Reproduce exactly the lines of the listing from the one containing "Zn3Sc2O6 (R3m, rhombohedral)" to its final line, both included.

ENTRIES SUPPLIED:
--------------------------------------------------

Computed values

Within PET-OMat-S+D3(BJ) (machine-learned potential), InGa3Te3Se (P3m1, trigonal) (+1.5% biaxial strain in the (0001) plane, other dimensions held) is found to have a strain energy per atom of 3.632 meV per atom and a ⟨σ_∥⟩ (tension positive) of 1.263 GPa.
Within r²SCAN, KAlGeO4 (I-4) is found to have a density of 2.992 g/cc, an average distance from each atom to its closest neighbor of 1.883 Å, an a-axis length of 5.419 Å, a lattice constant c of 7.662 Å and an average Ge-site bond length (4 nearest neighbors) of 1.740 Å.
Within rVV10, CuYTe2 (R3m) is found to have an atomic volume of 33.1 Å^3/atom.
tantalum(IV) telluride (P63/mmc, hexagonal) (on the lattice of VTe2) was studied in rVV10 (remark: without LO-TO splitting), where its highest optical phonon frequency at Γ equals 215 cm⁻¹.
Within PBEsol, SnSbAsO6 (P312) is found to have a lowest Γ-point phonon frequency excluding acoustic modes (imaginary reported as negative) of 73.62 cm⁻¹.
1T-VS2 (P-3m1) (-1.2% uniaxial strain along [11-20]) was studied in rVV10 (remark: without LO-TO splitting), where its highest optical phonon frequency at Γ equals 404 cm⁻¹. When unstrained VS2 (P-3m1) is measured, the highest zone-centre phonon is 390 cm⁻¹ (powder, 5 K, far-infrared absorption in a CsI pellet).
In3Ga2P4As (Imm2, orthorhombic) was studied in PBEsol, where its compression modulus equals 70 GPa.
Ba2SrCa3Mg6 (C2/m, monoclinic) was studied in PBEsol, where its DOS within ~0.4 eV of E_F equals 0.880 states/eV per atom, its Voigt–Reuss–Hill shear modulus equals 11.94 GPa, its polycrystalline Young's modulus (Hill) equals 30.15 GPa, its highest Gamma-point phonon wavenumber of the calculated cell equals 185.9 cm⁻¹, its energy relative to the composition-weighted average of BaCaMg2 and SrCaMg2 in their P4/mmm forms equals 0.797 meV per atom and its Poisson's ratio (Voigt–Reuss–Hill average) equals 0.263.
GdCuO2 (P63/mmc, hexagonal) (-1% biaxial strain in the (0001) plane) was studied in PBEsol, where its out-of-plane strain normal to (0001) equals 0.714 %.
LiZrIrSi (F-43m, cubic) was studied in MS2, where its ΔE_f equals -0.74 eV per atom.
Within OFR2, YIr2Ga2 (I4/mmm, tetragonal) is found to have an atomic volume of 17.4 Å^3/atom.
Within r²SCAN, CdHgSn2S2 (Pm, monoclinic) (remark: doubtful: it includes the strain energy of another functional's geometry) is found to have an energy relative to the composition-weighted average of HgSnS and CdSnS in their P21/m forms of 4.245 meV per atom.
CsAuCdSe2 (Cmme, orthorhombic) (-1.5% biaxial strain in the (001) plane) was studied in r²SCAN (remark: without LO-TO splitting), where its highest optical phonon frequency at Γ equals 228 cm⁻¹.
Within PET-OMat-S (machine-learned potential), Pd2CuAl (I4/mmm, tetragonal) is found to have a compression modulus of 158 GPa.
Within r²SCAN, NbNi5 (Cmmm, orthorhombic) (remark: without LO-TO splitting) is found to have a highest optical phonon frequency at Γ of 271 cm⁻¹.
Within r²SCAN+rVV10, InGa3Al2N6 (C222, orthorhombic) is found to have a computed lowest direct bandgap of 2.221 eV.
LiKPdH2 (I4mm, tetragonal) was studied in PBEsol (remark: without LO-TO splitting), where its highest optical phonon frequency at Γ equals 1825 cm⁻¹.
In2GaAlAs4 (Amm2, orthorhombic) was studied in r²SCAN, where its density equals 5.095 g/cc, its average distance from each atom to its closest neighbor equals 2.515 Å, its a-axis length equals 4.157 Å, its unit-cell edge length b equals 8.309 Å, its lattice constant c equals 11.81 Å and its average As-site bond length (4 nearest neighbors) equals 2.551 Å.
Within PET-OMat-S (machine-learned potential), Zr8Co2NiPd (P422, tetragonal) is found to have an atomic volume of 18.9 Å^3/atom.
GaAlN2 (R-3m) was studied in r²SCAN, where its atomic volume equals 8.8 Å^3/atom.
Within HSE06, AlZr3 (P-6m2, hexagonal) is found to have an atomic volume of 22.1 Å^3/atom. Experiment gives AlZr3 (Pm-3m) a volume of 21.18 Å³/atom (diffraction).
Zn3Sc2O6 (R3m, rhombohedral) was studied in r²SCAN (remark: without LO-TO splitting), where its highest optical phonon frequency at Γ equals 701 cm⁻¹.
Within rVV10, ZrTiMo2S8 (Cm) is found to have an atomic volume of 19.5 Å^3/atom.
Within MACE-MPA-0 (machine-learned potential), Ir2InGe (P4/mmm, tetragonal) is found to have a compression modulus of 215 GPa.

--------------------------------------------------

ANSWER BOX:
Zn3Sc2O6 (R3m, rhombohedral) was studied in r²SCAN (remark: without LO-TO splitting), where its highest optical phonon frequency at Γ equals 701 cm⁻¹.
Within rVV10, ZrTiMo2S8 (Cm) is found to have an atomic volume of 19.5 Å^3/atom.
Within MACE-MPA-0 (machine-learned potential), Ir2InGe (P4/mmm, tetragonal) is found to have a compression modulus of 215 GPa.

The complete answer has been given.